Insights from executive communicators and straight from the CEO

February 24-25 I was in Phoenix, speaking at Building and Protecting Reputation 2010, a lively conference attended by several dozen communicators, most of them speechwriting types.

Distracted by my speaking responsibilities, I wasn’t able to compile a comprehensive conference report, but here are three tidbits you might find useful:

The executive communication professional’s first duty is to find the medium and the message that makes the speaker come off as authentic. So said PNC Financial’s VP of Financial Communications, Christine Solie. She pointed out, for instance, that blogging or Tweeting may work beautifully for one exec and not at all for another … and there’s a “natural authority” that comes across when the message and the medium and the speaker come together. The key, of course, is to become a master of all the potential media—and to know your speaker as intimately as you possibly can.

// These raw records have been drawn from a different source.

{"compound": "Cu2AuSi (copper gold silicide)", "space_group": "Pmm2, orthorhombic", "method": "ML-DFT-r2SCAN", "enthalpy of formation [eV per atom]": 0.0}
{"compound": "Cl4 Gd1 H2 U1", "space_group": "R3m, rhombohedral", "method": "ML-r2SCAN+rVV10", "enthalpy of formation [eV per atom]": -1.9}
{"compound": "intermetallic Sc5Ni4Zn", "space_group": "P4/mmm, tetragonal", "method": "ML-DFT-r2SCAN", "enthalpy of formation [eV per atom]": -0.5}
{"compound": "AlPSe4", "space_group": "I-4", "method": "ML-DFT-r2SCAN", "enthalpy of formation [eV per atom]": -0.5}
{"compound": "intermetallic TiCuAg6", "space_group": "P4/mmm, tetragonal", "method": "ML-DFT-r2SCAN", "enthalpy of formation [eV per atom]": 0.1}
{"compound": "YNa2P9", "space_group": "P1", "method": "ML-DFT-HSE06", "enthalpy of formation [eV per atom]": -0.5}
{"compound": "Cs3B7O12", "space_group": "R3m", "method": "ML-DFT-r2SCAN", "enthalpy of formation [eV per atom]": -2.6}
{"compound": "Cu1 Ga1 N4 Sn2 Zr1", "space_group": "P2_1, monoclinic", "method": "ML-r2SCAN+rVV10", "enthalpy of formation [eV per atom]": -0.5}
{"compound": "Ba7SrPt8Te8S48", "space_group": "P312", "method": "ML-r2SCANh", "enthalpy of formation [eV per atom]": -0.8}
{"compound": "FeCr3Te6 (iron chromium telluride)", "space_group": "P-31c, trigonal", "method": "ML-DFT-r2SCAN", "enthalpy of formation [eV per atom]": -0.3}
{"compound": "Nd4 O4 S3", "space_group": "Amm2, orthorhombic", "method": "ML-DFT-r2SCAN", "enthalpy of formation [eV per atom]": -3.1}
{"compound": "Hg2 Ni1 Se2 Si1", "space_group": "P1, triclinic", "method": "ML-r2SCAN+rVV10", "enthalpy of formation [eV per atom]": -0.2}
{"compound": "Zr3VMg4Ge4 (zirconium vanadium magnesium germanide)", "space_group": "P-43m, cubic", "method": "ML-DFT-r2SCAN", "enthalpy of formation [eV per atom]": -0.4}
{"compound": "Mg14SnVO16", "space_group": "P4/mmm", "method": "ML-r2SCAN+U", "enthalpy of formation [eV per atom]": -2.8}
{"compound": "NaBi5Ta4O18 (sodium bismuth tantalum oxide)", "space_group": "Cm, monoclinic", "method": "ML-DFT-r2SCAN", "enthalpy of formation [eV per atom]": -2.3}
{"compound": "Au4 O4 Se1 Zr3", "space_group": "Cmcm, orthorhombic", "method": "ML-DFT-r2SCAN", "enthalpy of formation [eV per atom]": -2.1}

# Surrogate-model predictions for possibly hypothetical materials (not first-principles results)

ML-r2SCAN+rVV10 run on C₃₈H₃₆ [P1̄] finished: effective mass (holes) = 6.6 m_0
ML-r²SCAN run on Cu₂Ta₄O₁₁ [P2₁/c] finished: effective mass (holes) = 6.2 m_0
ML-r2SCAN+rVV10 run on CaZn₈As₆ [R3̄] finished: effective mass (holes) = 0.35 m_0
ML-r2SCAN+rVV10 run on KNpI₂Cl₆ [P1̄] finished: effective mass (holes) = 5.9 m_0
ML-r2SCAN+rVV10 run on rock-salt KH finished: effective mass (holes) = 1.78 m_0
ML-r2SCAN+rVV10 run on CsSrCaCl₅ [C2/c] finished: effective mass (holes) = 6.6 m_0
ML-r²SCAN run on Zr₂NiPtSn₂ [Pm] finished: effective mass (holes) = 0.96 m_0
ML-r2SCAN+rVV10 run on HfTa₂O₇ [P2₁2₁2₁] finished: effective mass (holes) = 5.2 m_0
ML-r²SCAN run on CaLiTeF [P4/nmm] finished: effective mass (holes) = 0.66 m_0
ML-r2SCAN+rVV10 run on LiHgVO₄ [P4̄2₁m] finished: effective mass (holes) = 2.91 m_0
ML-r2SCAN+rVV10 run on KCoSbS₄ [I4/mcm] finished: effective mass (holes) = 3.8 m_0
ML-r2SCAN+U run on KLiFe2Se4O16 [P4/nmm] finished: effective mass (holes) = 7.4 m_0
ML-r2SCAN+rVV10 run on CuCdAlTe3 [Cm] finished: effective mass (holes) = 0.47 m_0
ML-r2SCAN+rVV10 run on BiB₃SbAuO₈ [P1] finished: effective mass (holes) = 1.81 m_0
ML-r2SCAN+U run on Pd₄CoO₈ [C2/m] finished: effective mass (holes) = 2.67 m_0
ML-r²SCAN run on Tl2CeMnO6 [P1] finished: effective mass (holes) = 1.98 m_0
ML-r2SCAN+U run on Ti3V5O16 [Cm] finished: effective mass (holes) = 6.8 m_0
ML-r²SCAN run on BaPb₂O₅ [C2/c] finished: effective mass (holes) = 2.69 m_0
ML-r2SCAN+U+rVV10 run on TlFe₃Mo₂O₉ [P6̄2m] finished: avg. mh* = 5.1 m_0
ML-r2SCAN+rVV10 run on Cs4HBr2F [P2/m] finished: effective mass (holes) = 10.0 m_0
ML-r²SCAN run on KY(SO₄)₂ [R3̄] finished: effective mass (holes) = 9.6 m_0
ML-r²SCAN run on In₂TaO₅ [Cmc2₁] finished: effective mass (holes) = 2.73 m_0
ML-r2SCAN+U run on MnFe2O5 [Cmcm] finished: effective mass (holes) = 2.24 m_0
ML-r2SCAN+rVV10 run on C₂H₈Br₂N₂Rh [P2₁] finished: effective mass (holes) = 8.9 m_0
ML-r2SCAN+rVV10 run on C₁₂H₁₅FN₂ [P2₁/m] finished: effective mass (holes) = 7.3 m_0
ML-r²SCAN run on NaGa(NO₃)₄ [P2₁/c] finished: effective mass (holes) = 19.3 m_0
ML-r2SCAN+U run on Fe₂Ni₅O₁₀ [P1] finished: effective mass (holes) = 4.1 m_0
ML-r2SCAN+rVV10 run on C₁₈H₆Br₂N₂O₂ [P2₁/c] finished: effective mass (holes) = 3.6 m_0
ML-r2SCAN+rVV10 run on HgBe₃Se₄ [I4̄2m] finished: effective mass (holes) = 0.66 m_0
ML-r2SCAN+U run on Ti₁₀Fe₁₂Ge₄O₄₁ [P1̄] finished: effective mass (holes) = 35 m_0
ML-r2SCAN+U run on LiGaSi2O6 [C2/c] finished: effective mass (holes) = 3.9 m_0
ML-r2SCAN+rVV10 run on NaCaSnCl5 [Pc] finished: effective mass (holes) = 1.80 m_0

ML-estimated band gap [Mn0.06Fe1.94O3] = 2.09 eV
ML-estimated shear modulus [TbGe8Co2] = 60 GPa
ML-estimated lattice parameter [Sr2TaSe6 [P42/nmc, No. 137]] = 10.4 Å
ML-estimated band gap [HfSTe] = 1.01 eV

Got message? Executive communication people are insatiable in their thirst for help in strategic planning. They crave structure, goals, messaging advice and criteria for accepting or declining speech requests. But though a number of sessions focused on this, most attendees left the desert still parched, partly because such planning must be done on an individual basis. And partly, it emerged during a session with master strategist Ken Askew, because they’re lacking the first building block for a powerful executive communication program: at least one speech or message piercing enough to achieve a strategic goal.

A sure way for your CEO to stand out? Talk executive compensation. Communication guru-to-the-CEOs Leslie Gaines-Ross pointed out that chief execs are out speaking again after a couple of years in hiding. They’re talking about everything except: corporate social responsibility, the hot topic of the mid-2000s (nobody wants to hear these days about nice-to-do spending) and  executive compensation and bonuses, which has never been a hot topic—but which represents a hell of an opportunity for a confident chief who’s looking for visibility.

He’s a “quant guy,” but that doesn’t mean he counts his Cheerios in the morning. Henkel Consumer Goods hosted the conference at its new HQ building, and CEO Brad Casper spoke during a luncheon session. During the Q&A, a communicator asked him how he measures the success of his strenuous communications efforts. “I know what gets measured gets done, and all that,” he said. “But we’re fast-moving. … for the most part, it’s qualitative. I’m a quant guy, but qualitative gives me a better feel.”